May 18th – Cutting back over Brownhills Common I remembered that I’d not recorded a mystery I solved a couple of months ago (because my photos then were too poor) – so I paid the site of a recovered childhood memory a visit.

When I was a child I remember walking over the common many times with my father, between the Chester Road, Parade and Watling Street School. I remember back then there being a fair sized, man made pool, surrounded by crunchy gravel, that in spring had frogspawn in it. At one end of the pool was a concrete rectangular bulkhead with a blue pipe protruding that trickled clear water into the pond.

There is no pool today, no gravel. I have looked for evidence of the pool on maps, aerial images and spoke to people about it. The only person I ever found who recalled it was fellow Brownhills historian David Hodgkinson.

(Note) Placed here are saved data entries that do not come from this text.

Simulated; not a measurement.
{"formula": "C9H9Cl2N3O3S", "space_group": "P-1", "property": "electric field gradients and quadrupole couplings", "method": {"name": "r²SCAN+rVV10", "program": "dft", "known_error": "In our tests on 74 crystals, 83 quadrupole couplings of various elements lay typically 10% from the measured ones, and within 25% four times in five, though small ones can be far off."}, "notes": ["The gradients are for atoms at rest. Vzz is the tensor's principal value of largest size. A coupling is the size of eQVzz/h, for the isotope's tabulated quadrupole moment Q (Stone, IAEA, INDC(NDS)-0833, 2021). A site's number counts its element's sites in the structure's order.", "Our tests had no ²H, and no ¹⁴N in a molecule. Where water or a CH₃, NH₃ or NH₄ group turns, a measured coupling is an average, and can be far smaller.", "The remaining notes are on the crystal's structure and ground state.", "In a crystal of molecules, the gap in r²SCAN+rVV10 was typically 35 to 45% narrower than by G₀W₀ in our tests."], "caution": "Some of these results are doubtful; see the notes after them.", "values": {"sites": {"C1": {"Vzz_1e21_V_per_m2": 2.7, "asymmetry": 0.1}, "C2": {"Vzz_1e21_V_per_m2": -2.99, "asymmetry": 0.93}, "C3": {"Vzz_1e21_V_per_m2": -2.84, "asymmetry": 0.22}, "C4": {"Vzz_1e21_V_per_m2": -3.02, "asymmetry": 0.5}, "C5": {"Vzz_1e21_V_per_m2": -2.94, "asymmetry": 0.99}, "C6": {"Vzz_1e21_V_per_m2": 2.5, "asymmetry": 0.36}, "C7": {"Vzz_1e21_V_per_m2": 2.49, "asymmetry": 0.45}, "C8": {"Vzz_1e21_V_per_m2": 2.46, "asymmetry": 0.34}, "C9": {"Vzz_1e21_V_per_m2": 1.41, "asymmetry": 0.8}, "H1": {"Vzz_1e21_V_per_m2": 2.86, "asymmetry": 0.08, "isotope": "2H", "quadrupole_coupling_size_MHz": 0.197, "highest_NQR_line_MHz": 0.152}, "H2": {"Vzz_1e21_V_per_m2": 2.74, "asymmetry": 0.07, "isotope": "2H", "quadrupole_coupling_size_MHz": 0.189, "highest_NQR_line_MHz": 0.145}, "H3": {"Vzz_1e21_V_per_m2": 2.67, "asymmetry": 0.14, "isotope": "2H", "quadrupole_coupling_size_MHz": 0.184, "highest_NQR_line_MHz": 0.145}, "H4": {"Vzz_1e21_V_per_m2": 2.56, "asymmetry": 0.08, "isotope": "2H", "quadrupole_coupling_size_MHz": 0.177, "highest_NQR_line_MHz": 0.136}, "H5": {"Vzz_1e21_V_per_m2": 2.89, "asymmetry": 0.11, "isotope": "2H", "quadrupole_coupling_size_MHz": 0.2, "highest_NQR_line_MHz": 0.155}, "H6": {"Vzz_1e21_V_per_m2": 2.92, "asymmetry": 0.08, "isotope": "2H", "quadrupole_coupling_size_MHz": 0.202, "highest_NQR_line_MHz": 0.155}, "H7": {"Vzz_1e21_V_per_m2": 2.77, "asymmetry": 0.02, "isotope": "2H", "quadrupole_coupling_size_MHz": 0.191, "highest_NQR_line_MHz": 0.144}, "H8": {"Vzz_1e21_V_per_m2": 2.78, "asymmetry": 0.08, "isotope": "2H", "quadrupole_coupling_size_MHz": 0.192, "highest_NQR_line_MHz": 0.148}, "H9": {"Vzz_1e21_V_per_m2": 2.7, "asymmetry": 0.01, "isotope": "2H", "quadrupole_coupling_size_MHz": 0.186, "highest_NQR_line_MHz": 0.14}, "O1": {"Vzz_1e21_V_per_m2": 12.1, "asymmetry": 0.14, "isotope": "17O", "quadrupole_coupling_size_MHz": 7.49, "highest_NQR_line_MHz": 2.24}, "O2": {"Vzz_1e21_V_per_m2": 12.4, "asymmetry": 0.1, "isotope": "17O", "quadrupole_coupling_size_MHz": 7.69, "highest_NQR_line_MHz": 2.3}, "O3": {"Vzz_1e21_V_per_m2": 12.6, "asymmetry": 0.19, "isotope": "17O", "quadrupole_coupling_size_MHz": 7.79, "highest_NQR_line_MHz": 2.32}, "N1": {"Vzz_1e21_V_per_m2": 5.47, "asymmetry": 0.55, "isotope": "14N", "quadrupole_coupling_size_MHz": 2.71, "highest_NQR_line_MHz": 2.4}, "N2": {"Vzz_1e21_V_per_m2": 3.03, "asymmetry": 0.91, "isotope": "14N", "quadrupole_coupling_size_MHz": 1.5, "highest_NQR_line_MHz": 1.46}, "N3": {"Vzz_1e21_V_per_m2": -9.33, "asymmetry": 0.67, "isotope": "14N", "quadrupole_coupling_size_MHz": 4.61, "highest_NQR_line_MHz": 4.23}, "S": {"Vzz_1e21_V_per_m2": 1.0, "asymmetry": 0.98, "isotope": "33S", "quadrupole_coupling_size_MHz": 1.67, "highest_NQR_line_MHz": 0.958}, "Cl1": {"Vzz_1e21_V_per_m2": 36.0, "asymmetry": 0.13, "Vzz_axis": "towards a neighbouring C", "isotope": "35Cl", "quadrupole_coupling_size_MHz": 71.2, "highest_NQR_line_MHz": 35.7}, "Cl2": {"Vzz_1e21_V_per_m2": 35.9, "asymmetry": 0.12, "Vzz_axis": "towards a neighbouring C", "isotope": "35Cl", "quadrupole_coupling_size_MHz": 71.0, "highest_NQR_line_MHz": 35.6}}}, "structure": {"cell": {"a": 5.26, "b": 8.195, "c": 13.822, "alpha": 93.25, "beta": 97.06, "gamma": 91.88}, "sites": [["C", "2i", -0.0013, 0.122, 0.1355], ["C", "2i", 0.0807, 0.7925, 0.154], ["C", "2i", 0.1013, 0.1263, 0.6056], ["C", "2i", 0.1139, 0.6548, 0.4155], ["C", "2i", 0.1394, 0.1595, 0.9024], ["C", "2i", 0.1794, 0.9939, 0.9107], ["C", "2i", 0.2223, 0.0752, 0.1902], ["C", "2i", 0.2618, 0.9091, 0.1991], ["C", "2i", 0.4078, 0.2021, 0.2423], ["H", "2i", 0.036, 0.7493, 0.872], ["H", "2i", 0.1414, -0.0017, 0.6097], ["H", "2i", 0.2268, 0.4958, 0.6135], ["H", "2i", 0.2666, 0.5705, 0.4285], ["H", "2i", 0.3016, 0.8903, 0.432], ["H", "2i", 0.349, 0.9553, 0.9544], ["H", "2i", 0.3913, 0.319, 0.2086], ["H", "2i", 0.4311, 0.8683, 0.2425], ["H", "2i", 0.393, 0.8334, 0.753], ["O", "2i", 0.0759, 0.2625, 0.3675], ["O", "2i", 0.4407, 0.0941, 0.4163], ["O", "2i", 0.4939, 0.6134, 0.5967], ["N", "2i", 0.1323, 0.3827, 0.6081], ["N", "2i", 0.1373, 0.8174, 0.4173], ["N", "2i", 0.2721, 0.2476, 0.6214], ["S", "2i", 0.3496, 0.2389, 0.3674], ["Cl", "2i", 0.1305, 0.588, 0.1699], ["Cl", "2i", 0.3588, 0.3024, 0.9638]], "relaxed_in": "r²SCAN+rVV10", "starting_structure": "a measured one from the Crystallography Open Database"}, "ground_state": {"method": "r²SCAN+rVV10", "program": "dft", "energy_above_hull_meV_per_atom": 284, "magnetic_order": "none"}, "notes_on_the_results": {"notes": ["By Löwdin's projections, Cl1's p orbital along the axis of Vzz holds 1.27 electrons, and the two across it 1.94 each on average; Cl2's p orbital along the axis of Vzz holds 1.26 electrons, and the two across it 1.93 each on average. These counts move charge from anions to cations, so they compare only between sites with like neighbours, and to about 0.03 electron. In our tests such counts followed large changes of a gradient, but not always those of about 10%.", "Where the asymmetry is near 1, Vzz's sign and axis say little.", "The remaining notes are on the crystal's structure and ground state.", "Its volume ends 6% smaller than in the measured structure from which it began. The calculation leaves out thermal and zero-point expansion."]}, "run_times": {"this_property": ["r²SCAN+rVV10 single point with electric field gradients (54 atoms, 72 k-points): 25 s on 16 vCPUs (AMD EPYC).", "r²SCAN+rVV10 single point (54 atoms, 72 k-points): 38 s on 16 vCPUs (AMD EPYC).", "Together these used 17 vCPU-minutes."]}}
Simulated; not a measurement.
{"formula": "SrIn2Sn", "space_group": "P2_1/m", "property": "band gap", "method": {"name": "HSE06, without phonons or spin–orbit coupling, but for the values that name the coupling", "program": "dft", "known_error": "In our tests HSE06 closed several narrow gaps, of up to 0.3 eV, and an optical one of 0.75 eV. A zero can also be false where the real crystal has a lower symmetry."}, "notes": ["The remaining notes are on the crystal's structure and ground state.", "r²SCAN puts grey tin, the reference for Sn, about 0.1 eV per atom too far below white tin, the metal (against the real difference in Mehl et al., arXiv:2010.07168). So a metal's formation energy can be about 0.1 eV too high for each Sn atom, as our fit to measured intermetallics also finds, with a wide scatter. That changes its energy above the hull only where elemental Sn is a competing phase."], "values": {"band_gap_eV": 0.0, "band_gap_with_spin_orbit_eV": 0.0}, "structure": {"cell": {"a": 5.102, "b": 4.882, "c": 10.229, "beta": 101.76}, "sites": [["Sr", "2e", 0.1009, 0.25, 0.2076], ["In", "2e", 0.5686, 0.25, 0.9448], ["In", "2e", 0.7423, 0.25, 0.505], ["Sn", "2e", 0.3142, 0.25, 0.6666]], "relaxed_in": "r²SCAN", "starting_structure": "a calculated one from the Alexandria database"}, "ground_state": {"method": "r²SCAN", "program": "dft", "energy_above_hull_meV_per_atom": 71, "band_gap_eV": 0.0, "band_gap_with_spin_orbit_eV": 0.0, "magnetic_order": "none"}, "notes_on_the_results": {"notes": ["The valence and conduction bands overlap, by at least 0.69 eV.", "When HSE06 is made self-consistent with spin–orbit coupling, any gap is still under 0.05 eV."]}, "run_times": {"this_property": ["HSE06 single point with band energies (8 atoms, 72 k-points, bands at 15 k-points): 24 s on 16 vCPUs (AMD EPYC).", "HSE06+SOC single point with band energies (8 atoms, 72 k-points, bands at 1 k-point): 2.5 min on 32 vCPUs (AMD EPYC).", "Together these used 85 vCPU-minutes."]}}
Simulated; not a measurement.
{"title": "Selective deposition: a molecule's loss from a full layer of aniline on hydroxylated monoclinic ZrO₂(-111), with 4.5 bridging OH per nm², by heat", "notation": "A star marks what is bound to the surface. Where an atom or a bond is called the face's, it may be the layer's.", "scope": "Only a few sorts of loss were searched, and “the by-product” is whatever leaves the layer. The molecule's going back as it came isn't among them. A step that takes a proton of the face's was tried only for a molecule with one nearby. No other isomer of what leaves was searched.", "series": [{"series": "Selective deposition: a molecule's loss from a layer of aniline on each surface, by heat", "what_changes": "the surface"}, {"series": "Selective deposition: a molecule's loss from a layer of each inhibitor on hydroxylated monoclinic ZrO₂(-111), with 4.5 bridging OH per nm², by heat", "what_changes": "the inhibitor"}], "method": {"slab": "The slab was cut from the bulk crystal, with 3 trilayers, of which the lowest is held. Water was split on it, at places that were sought with the learned potential PET-MAD and ranked in r²SCAN+rVV10. Its back has the same ending, which is held too. It carries a layer of C₆H₆N from aniline, held by N–Zr bonds, in place of some of the face's OH (aniline + OH* → C₆H₆N* + H₂O), with 3 in the cell, or 2.3 per nm². Learned potentials proposed that packing, and it's full by our own criterion. For each sort of loss up to three molecules were tried, from the half that the potential finds better held (or the nearest pairs, for a disulfide), and the easiest is given. A weaker one may go sooner, and the last ones later. For this record DFT relaxed all but the 45 held atoms of the slab's 159 (Zr₃₆C₁₈H₂₇N₃O₇₅), in a periodic cell of 11.97 by 12.18 Å at 114° (1.33 nm²) that is 30 Å high.", "dft": "Plane-wave PAW DFT, with a cutoff of 540 eV (around which the plane waves fade out), the Γ point alone, Gaussian smearing of 0.01 eV and a dipole correction. Each gas is one molecule in a box, at the same cutoff. Structures were converged on r²SCAN+rVV10's own forces, to 0.03 eV/Å unless a doubt says otherwise, by our optimiser, in which a learned potential only chooses the next point. Each energy is then a single point with a search for lower electronic states, magnetic ones included. The values in HSE06-D3(BJ), optB88-vdW, rev-vdW-DF2 and ωB97M-V are such single points on r²SCAN+rVV10's structures, and not those methods' own minima or saddles.", "search_for_reactions": "The sorts of reaction were chosen by rule, from the molecule's groups and the face's sites. Each was searched with the potential PET-MAD (PET-MAD-S 1.6, learned from r²SCAN without spin), with D3(BJ) added, from many conformers at a few sites of each kind, by climbing from half-made bonds and by driving them. DFT followed the likeliest paths of the likeliest sorts, going by their tops and by how firmly their products are held. A product is its own path's, and a lower one may lie at another site. A saddle has a negative curvature in DFT, and was followed down on both sides. No barrier was searched for between the layer and a path's own start. A lower path, or another reaction altogether, may exist.", "warnings": "The optimiser's points go through the program's interface for dynamics, which can warn of a trajectory's energy whenever the search jumps to an unrelated structure. A real change of electronic state at a given structure shows against its single point, and is then listed as a doubt.", "states": "All of these are r²SCAN+rVV10's, unless a key names another method. An atom's number is its place in the cell, and a bonded neighbour is any atom within about 1.3 times the sum of the covalent radii, which at a saddle can be a mere contact. Energies count from the surface before the step, with any arriving gas far away. An imaginary wavenumber is from DFT's 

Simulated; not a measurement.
{"formula": "Cu3SbSe3", "space_group": "Pnma", "property": "point defect", "of": {"defect": "interstitial H"}, "method": {"name": "r²SCAN supercell at one k-point, searched from several starting structures in PBEsol, corrected for its size, and set against HSE06's band edges", "program": "VASP 6.6.1, with our DFT code for the band edges and the permittivity, and pydefect 0.10.1 for the correction", "known_error": "Hydrogen's levels were 0.07 eV from measured ones on average in eight semiconductors; formation energies were 0.5 eV off for Schottky and Frenkel pairs, nearly all in halides, and a like calculation of neutral oxygen vacancies was 0.8 eV off."}, "notes": ["Charges from +1 to −1 were calculated, in a supercell of 56 atoms whose images lie 10.5 Å apart. There, at one mean-value k-point, away from Γ, VASP relaxed 13 defect structures with PBEsol, and then, with r²SCAN, the best at each charge that the defect held. A relaxation stops, often at its first step in the second functional, once it is predicted to gain under 4 meV more in the first or 8 meV in the second, and that gain is counted. One that runs out of steps may have up to 50 meV left. The size correction (after Kumagai and Oba) uses a static permittivity of 12.2 to 18.9 by axis.", "H₂ is taken as no richer than at 1000 K and 1 bar, and all else is at 0 K.", "Only its likeliest places were calculated, so a lower one may have been missed. Only the nearest neighbours are listed, so longer bonds may be left out.", "The remaining notes are on the crystal's structure and ground state.", "r²SCAN puts Cu's and Ag's filled d levels too high, so such a compound's gap is typically 0.6 to 1.1 eV too narrow, and can close."], "values": {"host_band_gap_eV": 1.32, "stable_charges": [1, -1], "transition_levels": [{"charges": "+1/-1", "above_valence_band_eV": 0.55, "below_conduction_band_eV": 0.76}], "formation_energy_with_fermi_level_at_valence_band_top_eV": {"+1": 1.09, "-1": 2.2}, "formation_energy_with_fermi_level_in_mid_gap_eV": 1.54, "growth_for_these_energies": {"favours_the_defect": "most", "chemical_potentials_from_elements_at_0_K_eV": {"H": -0.71}, "in_equilibrium_with": ["H₂ gas at 1000 K and 1 bar"]}}, "structure": {"cell": {"a": 8.017, "b": 10.604, "c": 6.829}, "sites": [["Cu", "4c", 0.209, 0.25, 0.0532], ["Cu", "8d", 0.1034, 0.0508, 0.2269], ["Sb", "4c", 0.2472, 0.25, 0.6165], ["Se", "4c", 0.0089, 0.25, 0.3555], ["Se", "8d", 0.1576, 0.0598, 0.8449]], "relaxed_in": "r²SCAN", "starting_structure": "a measured one from the Crystallography Open Database"}, "ground_state": {"method": "r²SCAN", "program": "our DFT code", "energy_above_hull_meV_per_atom": 31, "magnetic_order": "none"}, "notes_on_the_results": {"notes": ["Aligned by the mean electrostatic potential, HSE06's valence-band top lies 0.57 eV below r²SCAN's, and its conduction-band bottom 0.02 eV above r²SCAN's, whose gap is 0.73 eV with the supercell's settings. These values leave out spin–orbit coupling, which narrows the ground state's gap by 0.03 eV. Unless it is said below, a deep level stays put while those edges move, so its depth changes by that edge's shift.", "The level (+1/−1) takes more than one electron at once (negative U), and there the charge 0 lies 0.53 eV higher by a hydrogen-like estimate.", "At a charge of +1, it has 1 Se at 1.53 Å and 1 Cu at 1.83 Å. At a charge of −1, it has 1 Sb at 1.79 Å."]}, "run_times": {"this_property": ["Our DFT code, HSE06 single point with band energies (28 atoms, 36 k-points, bands at 4 k-points): 9.9 min on 32 vCPUs (AMD EPYC).", "Our DFT code, r²SCAN single point with band energies (28 atoms, 54 k-points, bands at 4 k-points): 16 s on 16 vCPUs (AMD EPYC).", "Our DFT code, r²SCAN DFPT Γ-point phonons, permittivity and Born charges with their ground state (28 atoms, 54 k-points, further k-points of its own for the field's response): 7.7 min on 16 vCPUs (AMD EPYC).", "pydefect, finite-size charge corrections, 13 runs: 2 to 3 s each on 4 vCPUs (Intel Xeon), summing to 33 s.", "Its runs, timed or not, include those on the perfect crystal, and any on an element, but not those behind its hull of competing phases."]}}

Mooching over the common in spring, I nearly suffered a spill coming off a track by the corner of woodland into a ditch. Seeing a concrete block formed the edge of the ditch, I made a discovery.

It is certainly the concrete bulkhead I remember. It has a ten inch vitreous pipe in the centre, the protruding part smashed away, although it clearly once projected from the surface. The inside of the pipe is blue.

The site of the pond is now a copse, and bone dry. but it’s still a hollow.

I was astounded to find the site of this, which I’d convinced myself was a false memory.

Now, the site and pipe are clearly many years dry. I wonder who created it, and why?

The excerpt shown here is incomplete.